In the first six months of 2021, mentions of the espresso martini on Yelp leapt 300 percent, and while the creamy, caffeinated concoction still hits the spot, the culture seems to be craving a fresh obsession.
As a glorious June dawns in 2022, competitors are beginning to emerge. An April piece in New York magazine heralded the return of the classic martini, which this reporter can confirm are being sucked down in droves by 20-somethings in dive bars, upscale haunts and everywhere in between.
The Times speculated in May that the Dirty Shirley—the syrupy kid’s drink laced with vodka—has the potential to emerge as this summer’s frontrunner due, in part, to its blossoming popularity on TikTok. But some aren’t so sure.

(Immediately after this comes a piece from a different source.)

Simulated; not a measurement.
{"material": "P-4m2 AlInP₂(100) [zincblende (110)] on Fd-3m Ge(110)", "family": "junctions of semiconductors and insulators", "design": {"substrate": "Ge", "film": "AlInP2", "fit": 1}, "method": "One abrupt interface between two stoichiometric slabs in vacuum, at 0 K, with the film strained to the substrate. Indices are on the axes of each space group's standard setting. Each crystal was relaxed beforehand in r²SCAN+rVV10 in VASP. The learned potential PET-MAD ranked its faces and endings, and with D3 chose the arrangement, and but for magnetic metals and some other magnets set the film's thinning and inner displacements and each slab's far face, which DFT holds as they are. r²SCAN+rVV10 in our DFT code (PAW, 480 eV, dipole correction) relaxed up to 6 Å on each side of the interface, and the same atoms of each slab alone, for up to three pairs of endings. The values are those of the pair with the highest work of separation less the cost of its two cuts, which is the potential's less what the bare slabs gain in DFT. Band edges are those of the unstrained bulk crystals in HSE06, plus any spin–orbit shift from r²SCAN in VASP, lined up by the atoms' potentials in each slab's middle, and followed to the interface along any field there.", "check_against_measurements": {"summary": "The valence offsets were compared with published measurements on 103 pairs, whatever face was measured, and the conduction offsets on 40, many of them derived from measured gaps. They were 0.91 and 0.93 eV off (root mean square). Half of the valence offsets were within 0.38 eV, but 19 missed by over 1 eV, and the worst by 3.9 eV. Sorted afterwards, those with a face that is said to be made neutral by a partly filled plane, or with a warning of a field, did no better than predicting no change, and those with a gap of over 6 eV were about 1.2 eV off. The work and the dipole are unchecked. About a fifth of the library was added after this comparison: most of its magnets, ordered alloys and semimetals, every crystal of over 24 atoms, and those with Pr, Nd or a noble gas.", "properties": {"valence offset": {"bar": "missed, with a mean error in a change of 0.92 eV, against a bar of 0.35 and 1.76 for predicting no change", "least_change_taken_as_resolved": "0.95 eV"}, "conduction offset": {"bar": "missed, with a mean error in a change of 0.70 eV, against a bar of 0.35 and 1.42 for predicting no change", "least_change_taken_as_resolved": "0.95 eV"}}}, "warnings": ["AlInP₂ is a small ordered cell, which stands for a crystal whose mixed atoms are usually disordered. Its gap and band edges may differ from a random one's by a few tenths of an eV.", "Nothing tests whether the two crystals would react, or whether this interface could be grown. Other faces, endings or oxygen contents can give very different values."], "caution": "Some of these results are doubtful; see the notes after them.", "substrate": {"formula": "Ge", "space_group": "Fd-3m", "lattice_lengths_A": [5.658, 5.658, 5.658], "face": "(110)", "cells_in_the_ending": 1, "outer_planes_before_relaxing": "Ge₂, Ge₂ at 2.0 Å", "hse06_gap_eV": 0.67, "r2scan_rvv10_gap_without_spin_orbit_coupling_eV": 0.44, "spin_orbit_coupling_included": true, "bare_ionisation_energy_eV": 4.73, "bare_electron_affinity_eV": 4.06}, "film": {"formula": "AlInP2", "space_group": "P-4m2", "lattice_lengths_A": [4.0, 4.0, 5.688], "face": "(100)", "cells_in_the_ending": 1, "outer_planes_before_relaxing": "AlP, InP at 2.0 Å", "note": "The lattice lengths are the unstrained crystal's, and the bare levels the strained film's.", "hse06_gap_eV": 2.19, "r2scan_rvv10_gap_without_spin_orbit_coupling_eV": 1.84, "spin_orbit_coupling_included": true, "bare_ionisation_energy_eV": 5.94, "bare_electron_affinity_eV": 3.75}, "fit": "1 cell of AlInP₂(100) on 1 of Ge(110), with [010] along [1-10], in 22.6 Å² and 44 atoms; the film is strained by +0.0% and −0.5% in the plane and +0.3% along its normal", "values": {"valence_offset_eV": -1.37, "conduction_offset_eV": 0.15, "work_of_separation_J_per_m2": 2.25, "shortest_distance_across_A": 2.36, "interface_dipole_eV": -0.16, "alignment": "between types I and II, as the two conduction edges are nearly level"}, "standard_errors": {}, "definitions": {"valence_offset_eV": "The film's valence edge less the substrate's.", "conduction_offset_eV": "The film's conduction edge less the substrate's.", "work_of_separation_J_per_m2": "The energy to part the interface into two relaxed slabs, with the film still strained.", "shortest_distance_across_A": "The shortest distance between an atom of the substrate and one of the film.", "interface_dipole_eV": "How far joining raises the film's levels against the substrate's, from where a common vacuum level puts them."}, "search": ["the learned potential PET-MAD, with D3's dispersion, relaxed 32 placings of 2 pairs of endings, and has a work of separation of 2.29 J/m² for this one", "Ge ends, before relaxing and in one cell of its face, in Ge₂, Ge₂ at 2.0 Å", "AlInP₂ ends, before relaxing and in one cell of its face, in AlP, InP at 2.0 Å", "AlInP₂'s indices are on its ordered cell's axes, and its (100) is the (110) face of its parent zincblende"], "other_endings": ["in the same DFT with AlInP₂ ending in InP, AlP at 2.0 Å, which ranks 0.17 J/m² behind: valence offset −1.20 eV, conduction offset +0.31 eV, dipole −0.16 eV and work of separation 2.08 J/m² (its joined cell's furthest atom, of In, moved 0.08 Å)"], "bonding": "shortest distance across 2.36 Å (P–Ge, the film's atom first); contacts within 1.17 times their covalent radii and 0.7 Å of both atoms' shortest: P–Ge 4.4 per nm² at 2.36 Å, Al–Ge 4.4 per nm² at 2.48 Å", "structure": {"cell_A": [[4.001, 0.0, 0.0], [0.0, 5.658, 0.0], [0.0, 0.0, 56.0]], "symbols": "Ge Ge Ge Ge Ge Ge Ge Ge Ge Ge Ge Ge Ge Ge Ge Ge Ge Ge Ge Ge Ge Ge H H In P Al P In P Al P In P Al P In P Al P In P Al P", "substrate_atoms": 24, "positions_from_the_learned_potential_A": [[2.0, 4.23, 8.56], [0.0, 2.85, 8.56], [0.0, 1.42, 10.54], [2.0, 0.0, 10.54], [2.0, 4.25, 12.54], [0.0, 2.83, 12.54], [0.0, 1.41, 14.54], [2.0, 5.66, 14.54], [2.0, 4.24, 16.54], [0.0, 2.83, 16.54], [0.0, 1.41, 18.54], [2.0, 0.0, 18.54], [2.0, 4.24, 20.54], [0.0, 2.83, 20.54], [0.0, 1.41, 22.54], [2.0, 5.66, 22.54], [2.0, 4.24, 24.54], [4.0, 2.82, 24.55], [4.0, 1.41, 26.54], [2.0, 5.64, 26.56], [2.0, 4.32, 28.62], [4.0, 2.9, 28.49], [2.0, 5.14, 7.32], [0.01, 1.94, 7.32], [3.99, 3.56, 48.1], [1.99, 4.89, 48.68], [1.99, 0.33, 46.59], [3.99, 1.62, 46.54], [3.99, 3.15, 44.49], [1.99, 4.71, 44.54], [1.99, 0.31, 42.52], [3.99, 1.59, 42.52], [3.98, 3.13, 40.51], [1.99, 4.68, 40.51], [1.99, 0.31, 38.51], [3.99, 1.59, 38.51], [3.98, 3.13, 36.5], [1.99, 4.68, 36.5], [1.99, 0.32, 34.53], [3.99, 1.6, 34.47], [3.99, 3.14, 32.46], [1.99, 4.69, 32.54], [1.99, 0.25, 30.52], [4.0, 1.57, 30.43]], "relaxed_positions_A": [[2.0, 4.23, 8.56], [0.0, 2.85, 8.56], [0.0, 1.42, 10.54], [2.0, 0.0, 10.54], [2.0, 4.25, 12.54], [0.0, 2.83, 12.54], [0.0, 1.41, 14.54], [2.0, 5.66, 14.54], [2.0, 4.24, 16.54], [0.0, 2.83, 16.54], [0.0, 1.41, 18.54], [2.0, 0.0, 18.54], [2.0, 4.24, 20.54], [0.0, 2.83, 20.54], [0.0, 1.41, 22.54], [2.0, 5.66, 22.54], [2.0, 4.25, 24.54], [4.0, 2.83, 24.54], [4.0, 1.41, 26.53], [2.0, 5.65, 26.55], [2.0, 4.32, 28.6], [4.0, 2.9, 28.48], [2.0, 5.14, 7.32], [0.01, 1.94, 7.32], [3.99, 3.55, 48.13], [2.0, 4.88, 48.71], [2.0, 0.33, 46.61], [4.0, 1.61, 46.56], [4.0, 3.15, 44.52], [2.0, 4.71, 44.57], [1.99, 0.3, 42.55], [3.99, 1.58, 42.55], [3.99, 3.13, 40.54], [1.99, 4.68, 40.54], [1.99, 0.3, 38.53], [3.99, 1.58, 38.53], [3.99, 3.13, 36.53], [1.99, 4.68, 36.53], [1.99, 0.31, 34.54], [3.99, 1.6, 34.5], [3.99, 3.13, 32.46], [1.99, 4.67, 32.55], [2.0, 0.24, 30.52], [4.0, 1.57, 30.44]], "largest_force_eV_per_A": 0.019}, "notes_on_the_results": {"known_limit": "Under AlInP₂(100), the ordered cell's planes have unlike shares of its two mixed elements, where a random alloy's are alike. So the bare levels and the values there belong to that ordering and ending, and needn't be the alloy's. Our DFT code often warns that a k-mesh, which is shifted off Γ, lacks the crystal's symmetry. For 107 bulk crystals with that warning, the HSE06 gaps were within 0.1 eV of VASP's. Its effect on the slabs is untested. A slab of diamond, Si, Ge or a Si–Ge alloy has its far face, away from the interface, capped with hydrogen, which the counts of atoms include."}, "run_times": ["structure search with the learned potential PET-MAD and D3 (44 atoms): 98 s on 16 vCPUs (AMD EPYC).", "r²SCAN+rVV10 potentials and edges of a bulk crystal in our DFT code, 2 runs (2 to 4 atoms): 3 to 5 s each on 16 vCPUs (AMD EPYC).", "HSE06 band edges of a bulk crystal in our DFT code, 2 runs (2 to 4 atoms): 4 to 7 s each on 16 vCPUs (AMD EPYC).", "r²SCAN+rVV10 relaxation of a slab in our DFT code, 5 runs (20 to 44 atoms): 18 to 59 s each on 16 vCPUs (AMD EPYC).", "r²SCAN+rVV10 single point of a slab in our DFT code, 5 runs (20 to 44 atoms): 11 to 52 s each on 16 vCPUs (AMD EPYC, Intel Xeon)."]}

“I never heard of it,” Michael Lombardozzi, the owner of Dromedary Urban Tiki Bar Bush, a Bushwick spot beloved for its drag brunches, told The Daily Beast.
“They can be pretty popular, but only if someone sees it on a menu,” Wolfgang Porter, bar manager at The River, a new, dangerously stylish spot on Bayard Street conceptualized by the hot design firm Green River Projects, told The Daily Beast. “People won’t really order one unless the option is presented to them.”
Porter reports that while the bitter negroni is The River’s hottest drink at present, it’s the matcha martini that really has potential to be the next big thing. “It’s really straightforward actually, just vodka shaken with matcha and a small amount of sugar,” Porter said. “The secret ingredient is a tiny bit of Baileys for froth and creaminess. It’s like drinking a boozy matcha mochi.”
“[A] matcha martini would be the trendy option for sure,” Justine Musselman, a bartender at Dromedary, told The Daily Beast. “I also feel like the Mai Tai is coming back?! Vintage!”
“Negronis—delicious but out,” chef and food writer Jonah Reider told The Daily Beast. “I think this is the summer of beer. Nice Bud Light in a glass bottle is screaming summer 2022—raw maximalist recession summer fun vibes.”
Of course, one always has the option of abstaining from trends entirely.
“It’s hard to resist the urge to sign off—right this moment, at 10:55 a.m. on a Friday—and find the nearest, most photogenic Dirty Shirley in town,” Bon Appétit wrote in May. “But you know what’s sweeter than an espresso martini or a Sprite and vodka? Ordering whatever the hell you want this summer.”
Sure sure, but there’s a mystery afoot here! Are Dirty Shirleys really all that popular, or are we dealing with a conspiracy cooked up by shadowy Cocktail Lobbyists?
“The Dirty Shirley clickbait is a food media inside joke,” Reider said. “Anyone who was thinking of thinking of ordering a Dirty Shirley: get a Cosmo.”
Tony Milici, bar manager at Rolo’s, a recently-opened Ridgewood restaurant that’s quickly become a favorite of the neighborhood and Pete Wells, told The Daily Beast that matcha martinis aren’t really martinis.
“A trend is everyone calling everything martinis and spritzes when they’re not actually that,” Milici told The Daily Beast. “A martini is a stirred vermouth and spirit 2:1 cocktail with bitters. No one makes them like that anymore.”
“A real trending serious cocktail is The Last Word,” Milici offered, “a 1906 cocktail that consists of lime juice, maraschino liqueur, green chartreuse, and gin.” The downside: “It’s expensive to make and hard for a bar to charge for,” so maybe not quite Drink of the Summer material; especially, Milici says, because the vibe this year is “raunchy. People want straightforward fun.”
To give the Dirty Shirley a little credit: what could be more playfully straightforward than a kiddy beverage spiked with Smirnoff?
Ultimately, of course, the Drink of the Summer will be determined not by experienced, watchful bartenders, but by their patrons. And all across the nation, we’ll vote with our dollars and pay with our hangovers.